Revenue in FY21 grew by 20 percent to cross Rs 23 billion in value terms. The company engaged actively with marketing campaigns to encourage sales and grow volumes by conducting in-store trials and collaborating with community bloggers, etc. But with cost of production increasing marginally as a percentage of revenue at over 69 percent, gross margin reduced to 30.4 percent. This also trickled down to net margin that was also marginally lower at 5.5 percent. In terms of value, however, bottomline was recorded at an all-time high of almost Rs 1.3 billion.

Quarterly results and future outlook

Revenue in the first quarter of FY22 was higher by 11 percent year on year as lockdowns eased and volumes grew. The company continued to conduct brand and consumer led activities to encourage sales. On the other hand, with cost of production reducing to almost 66 percent of revenue, compared to 69 percent in 1QFY21, gross margin was also higher at 34 percent compared to nearly 31 percent in the same period last year. This also trickled to the net margin that was also better in 1QFY22 at 9.4 percent.

The second quarter of FY22 also saw topline higher year on year by 8.3 percent.
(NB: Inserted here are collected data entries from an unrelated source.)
H 9.896 4.619 17.082
H 0.687 6.212 17.187
H -0.69 8.642 17.204
H 3.569 8.631 17.22
O 7.406 8.162 17.348

A slab (C23H46O11Ru101), relaxed in r2SCAN+rVV10 with the first 50 atoms held:
181
Lattice="13.485 0 0 -6.7425 11.6784 0 0 0 27.5" pbc="T T F"
Ru 0 1.557 6
Ru 2.697 1.557 6
Ru 5.394 1.557 6
Ru 8.091 1.557 6
Ru 10.788 1.557 6
Ru -1.349 3.893 6
Ru 1.348 3.893 6
Ru 4.045 3.893 6
Ru 6.742 3.893 6
Ru 9.439 3.893 6
Ru -2.697 6.229 6
Ru 0 6.229 6
Ru 2.697 6.229 6
Ru 5.394 6.229 6
Ru 8.091 6.229 6
Ru -4.046 8.564 6
Ru -1.349 8.564 6
Ru 1.348 8.564 6
Ru 4.045 8.564 6
Ru 6.742 8.564 6
Ru -5.394 10.9 6
Ru -2.697 10.9 6
Ru 0 10.9 6
Ru 2.697 10.9 6
Ru 5.394 10.9 6
Ru 1.348 0.779 8.126
Ru 4.045 0.779 8.126
Ru 6.742 0.779 8.126
Ru 9.439 0.779 8.126
Ru 12.136 0.779 8.126
Ru 0 3.114 8.126
Ru 2.697 3.114 8.126
Ru 5.394 3.114 8.126
Ru 8.091 3.114 8.126
Ru 10.788 3.114 8.126
Ru -1.349 5.45 8.126
Ru 1.348 5.45 8.126
Ru 4.045 5.45 8.126
Ru 6.742 5.45 8.126
Ru 9.439 5.45 8.126
Ru -2.697 7.786 8.126
Ru 0 7.786 8.126
Ru 2.697 7.786 8.126
Ru 5.394 7.786 8.126
Ru 8.091 7.786 8.126
Ru -4.046 10.121 8.126
Ru -1.349 10.121 8.126
Ru 1.348 10.121 8.126
Ru 4.045 10.121 8.126
Ru 6.742 10.121 8.126
Ru 0.01 1.556 10.242
Ru 2.688 1.552 10.234
Ru 8.093 1.559 10.248
Ru 4.049 3.892 10.233
Ru 9.458 3.906 10.243
Ru 0.011 6.227 10.238
Ru 2.71 6.228 10.242
Ru 5.406 6.214 10.21
Ru -1.349 8.568 10.225
Ru 1.349 8.553 10.238
Ru 4.032 8.558 10.228
Ru 6.748 8.553 10.229
Ru -5.384 10.897 10.239
Ru 5.399 1.544 10.256
Ru 10.802 1.556 10.261
Ru -1.349 3.886 10.259
Ru 1.356 3.898 10.277
Ru 6.739 3.898 10.258
Ru -2.707 6.23 10.284
Ru 8.091 6.229 10.274
Ru -4.05 8.558 10.274
Ru -2.69 10.894 10.261
Ru -0.001 10.917 10.282
Ru 2.711 10.91 10.267
Ru 5.387 10.903 10.254
Ru 6.741 10.136 12.249
Ru 1.38 0.716 12.31
Ru 4.079 0.828 12.282
Ru 6.807 0.794 12.338
Ru 9.383 0.782 12.321
Ru 12.158 0.797 12.296
Ru -0.001 3.06 12.287
Ru 2.711 3.066 12.291
Ru 5.418 3.129 12.299
Ru 8.136 3.146 12.252
Ru 4.017 5.45 12.296
Ru 9.465 5.432 12.32
Ru -1.267 5.461 12.331
Ru 1.309 5.469 12.303
Ru -2.653 7.817 12.301
Ru -0.041 7.823 12.261
Ru 2.663 7.821 12.301
Ru 5.378 7.797 12.29
Ru -1.348 10.12 12.308
Ru 1.384 10.075 12.293
Ru 4.063 10.126 12.31
Ru -4.085 10.191 12.33
Ru 10.802 3.117 12.408
Ru 6.676 5.47 12.422
Ru 8.117 7.77 12.502
O -1.332 8.618 13.828
O 3.916 2.131 13.93
O -1.239 2.226 13.887
O 9.449 3.928 13.857
O 8.119 1.024 14.019
O 0.173 5.698 14.036
C 5.25 8.58 14.135
O 1.948 8.656 14.061
O -4.76 11.364 14.056
H 5.866 3.351 14.241
C 8.786 7.993 14.235
C 6.291 4.391 14.304
C 3.956 5.273 14.403
O 4.69 9.615 14.498
H 3.514 4.291 14.573
Ru 6.495 7.249 14.697
H 6.773 11.416 14.733
H 0.466 3.849 14.917
H 7.218 4.26 14.855
H 3.328 6.015 14.881
H 0.728 10.949 14.895
C 5.321 5.272 14.963
H 7.593 9.888 14.972
C -5.752 10.968 15.013
C 8.148 0.102 15.111
C 4.059 1.602 15.249
C 0.525 4.914 15.169
O -4.06 8.235 15.191
H 2.407 11.353 15.17
H 11.559 0.007 15.328
H 3.518 0.656 15.283
C -1.068 1.99 15.286
C 9.569 3.899 15.284
H 3.305 7.753 15.313
C 2.276 8.123 15.335
C -1.218 8.626 15.256
H 5.125 1.384 15.389
H -0.036 1.664 15.438
H 1.575 5.113 15.41
H -3.246 5.926 15.413
H 10.527 3.445 15.529
H 1.618 7.261 15.508
H -0.167 8.454 15.484
H -2.744 10.102 15.536
H -1.113 10.765 15.456
H 10.414 1.32 15.6
H -1.801 7.786 15.637
H 8.781 3.241 15.663
H 8.517 5.743 15.71
C 11.428 0.979 15.804
H -1.183 2.941 15.81
C -1.709 9.931 15.827
C 9.492 5.28 15.875
H 2.533 2.839 16.141
H -1.394 5.124 16.132
C 5.614 5.89 16.197
H 6.863 1.374 16.29
C 3.562 2.526 16.34
C 6.833 8.032 16.339
C 7.772 0.782 16.412
C -0.337 5.255 16.364
C -5.371 11.368 16.422
H 1.555 0.761 16.499
H 4.179 3.417 16.453
C 2.18 9.076 16.51
H 2.94 9.854 16.451
H 1.197 9.538 16.598
H -0.185 6.292 16.669
H 8.564 1.444 16.765
H 6.428 5.501 16.803
H 4.797 6.33 16.758
H -4.478 10.834 16.752
H 11.546 0.858 16.885
H -1.649 9.914 16.919
H 9.677 5.244 16.952
H -6.185 11.104 17.101
H 7.589 0.038 17.191
H -0.081 4.609 17.208
H 3.572 1.983 17.289
H 2.359 8.499 17.422
O 6.991 8.502 17.384

A slab (C16H40O8Ru100), relaxed in r2SCAN+rVV10 with the first 50 atoms held:
164
Lattice="13.485 0 0 -6.7425 11.6784 0 0 0 25" pbc="T T F"
Ru 0 1.557 6
Ru 2.697 1.557 6
Ru 5.394 1.557 6
Ru 8.091 1.557 6
Ru 10.788 1.557 6
Ru -1.349 3.893 6
Ru 1.348 3.893 6
Ru 4.045 3.893 6
Ru 6.742 3.893 6
Ru 9.439 3.893 6
Ru -2.697 6.229 6
Ru 0 6.229 6
Ru 2.697 6.229 6
Ru 5.394 6.229 6
Ru 8.091 6.229 6
Ru -4.046 8.564 6
Ru -1.349 8.564 6
Ru 1.348 8.564 6
Ru 4.045 8.564 6
Ru 6.742 8.564 6
Ru -5.394 10.9 6
Ru -2.697 10.9 6
Ru 0 10.9 6
Ru 2.697 10.9 6
Ru 5.394 10.9 6
Ru 1.348 0.779 8.126
Ru 4.045 0.779 8.126
Ru 6.742 0.779 8.126
Ru 9.439 0.779 8.126
Ru 12.136 0.779 8.126
Ru 0 3.114 8.126
Ru 2.697 3.114 8.126
Ru 5.394 3.114 8.126
Ru 8.091 3.114 8.126
Ru 10.788 3.114 8.126
Ru -1.349 5.45 8.126
Ru 1.348 5.45 8.126
Ru 4.045 5.45 8.126
Ru 6.742 5.45 8.126
Ru 9.439 5.45 8.126
Ru -2.697 7.786 8.126
Ru 0 7.786 8.126
Ru 2.697 7.786 8.126
Ru 5.394 7.786 8.126
Ru 8.091 7.786 8.126
Ru -4.046 10.121 8.126
Ru -1.349 10.121 8.126
Ru 1.348 10.121 8.126
Ru 4.045 10.121 8.126
Ru 6.742 10.121 8.126
Ru 2.684 1.557 10.236
Ru 5.401 1.559 10.241
Ru 8.088 1.559 10.248
Ru 4.05 3.903 10.245
Ru 9.447 3.896 10.231
Ru 0.014 6.226 10.242
Ru -1.347 8.566 10.224
Ru 4.042 8.566 10.235
Ru -5.395 10.9 10.241
Ru 2.725 10.904 10.242
Ru 0.012 1.55 10.252
Ru 10.794 1.558 10.27
Ru -1.361 3.888 10.265
Ru 1.355 3.899 10.292
Ru 6.741 3.886 10.251
Ru -2.707 6.225 10.295
Ru 2.703 6.222 10.255
Ru 5.388 6.22 10.251
Ru 8.102 6.239 10.255
Ru 1.352 8.539 10.252
Ru -4.049 8.56 10.259
Ru 6.752 8.564 10.257
Ru -2.697 10.893 10.265
Ru -0.025 10.919 10.259
Ru 5.384 10.894 10.269
Ru 1.344 10.119 12.232
Ru 1.384 0.711 12.327
Ru 9.377 0.747 12.317
Ru 4.094 0.822 12.275
Ru 6.811 0.788 12.338
Ru 12.145 0.78 12.307
Ru -0.013 3.059 12.29
Ru 2.734 3.104 12.309
Ru 5.365 3.128 12.311
Ru 8.105 3.142 12.275
Ru -1.27 5.451 12.329
Ru 1.323 5.475 12.337
Ru 4.054 5.455 12.295
Ru 6.705 5.472 12.284
Ru 9.426 5.465 12.334
Ru -2.702 7.811 12.317
Ru -0.033 7.798 12.282
Ru 2.742 7.814 12.323
Ru 5.44 7.757 12.286
Ru 8.103 7.765 12.306
Ru -1.363 10.106 12.306
Ru 6.718 10.099 12.279
Ru -4.12 10.156 12.338
Ru 10.79 3.104 12.412
Ru 4.044 10.039 12.365
O 9.282 3.953 13.847
O -1.375 8.56 13.813
O -1.307 2.273 13.869
O 4.127 2.316 13.856
O 0.124 5.723 14.039
O 8.102 0.711 14.056
O 3.294 8.904 14.068
O -4.624 11.384 14.057
H 1.095 10.315 14.381
H 4.995 7.741 14.469
H 6.927 11.154 14.766
C 1.313 11.271 14.925
H 0.501 3.915 14.972
H 6.97 4.682 15.011
C 4.127 8.222 14.987
C -5.518 10.975 15.088
H 11.31 0.168 15.216
C 9 4.012 15.247
C 0.515 4.991 15.193
H 8.147 5.992 15.22
C -1.454 8.446 15.231
H 10.077 1.419 15.326
C 12.092 2.157 15.286
C 4.408 2.279 15.253
H -5.417 9.896 15.253
H 5.492 2.169 15.371
H 1.557 5.256 15.408
H 3.549 7.393 15.42
H -3.574 8.676 15.374
H -2.684 10.201 15.422
H 2.299 11.124 15.375
H 4.338 4.418 15.45
C 7.881 4.982 15.544
H -1.493 7.381 15.456
H -0.743 11.498 15.499
H 8.729 3 15.566
H -0.525 8.854 15.645
H 5.299 9.904 15.607
C 11.067 1.127 15.678
H 3.923 1.387 15.664
H -0.399 1.882 15.653
H -1.645 3.14 15.692
H 2.821 3.593 15.842
H 9.921 4.313 15.76
C -2.671 9.161 15.756
C 3.906 3.532 15.927
C 0.242 11.475 15.971
H -1.41 5.236 16.141
C 4.662 9.142 16.058
H 1.52 1.135 16.169
C 1.515 0.06 16.365
C -0.349 5.311 16.396
H 7.146 0.748 16.483
H 7.669 4.994 16.617
H 3.847 9.635 16.593
H 0.262 10.675 16.714
H 11.041 1.003 16.765
H -0.154 6.317 16.767
H 5.26 8.574 16.775
H -2.688 9.134 16.849
H -4.253 11.461 16.769
H 4.178 3.533 16.986
H -5.989 11.523 17.12
H -0.139 4.603 17.202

The company’s core business witnessed a growth of 11 percent in 1HFY22. With little change in cost of production as a share in revenue, gross margin was similar year on year at around 29 percent. But with considerable support from other income and a reduction in finance expense, net margin was better in 2QFY22 at 4.8 percent compared to 1.5 percent in the same period last year.
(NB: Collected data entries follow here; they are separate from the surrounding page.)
Relaxed structures from a DFT study of an adlayer of acac on Si-terminated CoSi2(111)

They can include metastable forms and reference structures, such as a clean host or a free molecule. Learned potentials proposed many of the starting structures, and made any amorphous part.

A slab (C5Co36H7O2Si72), relaxed in rev-vdW-DF2 with the first 54 atoms held:
122
Lattice="11.3475 0 0 -5.6737 9.8272 0 0 0 30" pbc="T T F"
Si 0 2.184 6
Si 3.783 2.184 6
Si 7.565 2.184 6
Si -1.891 5.46 6
Si 1.891 5.46 6
Si 5.674 5.46 6
Si -3.782 8.735 6
Si 0 8.735 6
Si 3.783 8.735 6
Co 1.891 1.092 6.772
Co 5.674 1.092 6.772
Co 9.456 1.092 6.772
Co 0 4.368 6.772
Co 3.783 4.368 6.772
Co 7.565 4.368 6.772
Co -1.891 7.643 6.772
Co 1.891 7.643 6.772
Co 5.674 7.643 6.772
Si 0 0 7.544
Si 3.783 0 7.544
Si 7.565 0 7.544
Si -1.891 3.276 7.544
Si 1.891 3.276 7.544
Si 5.674 3.276 7.544
Si -3.783 6.552 7.544
Si 0 6.552 7.544
Si 3.783 6.552 7.544
Si 1.891 1.092 9.088
Si 5.674 1.092 9.088
Si 9.456 1.092 9.088
Si 0 4.368 9.088
Si 3.783 4.368 9.088
Si 7.565 4.368 9.088
Si -1.891 7.643 9.088
Si 1.891 7.643 9.088
Si 5.674 7.643 9.088
Co 0 0 9.861
Co 3.783 0 9.861
Co 7.565 0 9.861
Co -1.891 3.276 9.861
Co 1.891 3.276 9.861
Co 5.674 3.276 9.861
Co -3.783 6.552 9.861
Co 0 6.552 9.861
Co 3.783 6.552 9.861
Si 0 2.184 10.633
Si 3.783 2.184 10.633
Si 7.565 2.184 10.633
Si -1.891 5.46 10.633
Si 1.891 5.46 10.633
Si 5.674 5.46 10.633
Si -3.782 8.735 10.633
Si 0 8.735 10.633
Si 3.783 8.735 10.633
Si -1.862 3.257 12.195
Si 1.923 3.255 12.194
Si 5.704 3.257 12.191
Si -3.747 6.533 12.179
Si 0.03 6.535 12.192
Si 3.804 6.532 12.178
Si -5.642 9.812 12.19
Si -1.853 9.806 12.19
Si 1.916 9.807 12.189
Co 3.813 2.162 12.937
Co 7.59 2.163 12.937
Co -1.861 5.442 12.947
Co 1.913 5.441 12.947
Co 5.7 5.442 12.949
Co -3.745 8.725 12.942
Co 0.029 8.717 12.938
Co 3.802 8.724 12.94
Co 0.027 2.164 12.951
Si 5.696 7.631 13.622
Si 1.917 1.082 13.711
Si 5.696 1.074 13.714
Si 9.475 1.081 13.71
Si 0.021 4.352 13.714
Si 3.804 4.356 13.688
Si 7.588 4.356 13.688
Si -1.87 7.626 13.71
Si 1.917 7.626 13.71
Si 3.809 2.165 15.249
Si 7.585 2.165 15.249
Si 0.024 8.717 15.249
Si 0.023 2.172 15.271
Si -1.857 5.444 15.27
Si 1.896 5.443 15.268
Si 5.695 5.45 15.288
Si -3.733 8.735 15.262
Si 3.781 8.733 15.26
Co 5.696 7.658 15.858
Co 1.922 1.088 16.023
Co 5.695 1.077 16.022
Co 9.468 1.085 16.02
Co 0.018 4.349 16.027
Co 3.794 4.352 15.975
Co 7.589 4.353 15.975
Co -1.872 7.625 16.014
Co 1.918 7.624 16.017
Si -5.656 9.824 16.64
Si 1.917 3.274 16.686
Si 5.687 3.273 16.661
Si 9.457 3.271 16.685
Si 0.017 6.55 16.699
Si 3.805 6.524 16.705
Si 7.572 6.529 16.702
Si -1.865 9.814 16.683
Si 1.897 9.815 16.684
O 4.344 6.588 18.371
O 7.1 6.581 18.386
H -2.501 8.392 19.183
H 2.584 8.393 19.165
C 4.459 7.424 19.367
C 6.971 7.424 19.376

The third quarter saw revenue higher by 23.3 percent year on year, while the core business saw a growth of 15 percent. The company also benefitted from Ramadan buying cycle. Cost of production as a share in revenue went down to 64 percent, versus 68 percent in 3QFY21. Again, other income also provided support to the bottomline. Thus, net margin was also better year on year at 8.6 percent compared to 7.6 percent in same period last year. While the topline has been growing for the company, and it has also maintained its costs as a share in revenue, despite rising commodity prices, there is still considerable political and economic uncertainty that can have an adverse impact on future profitability.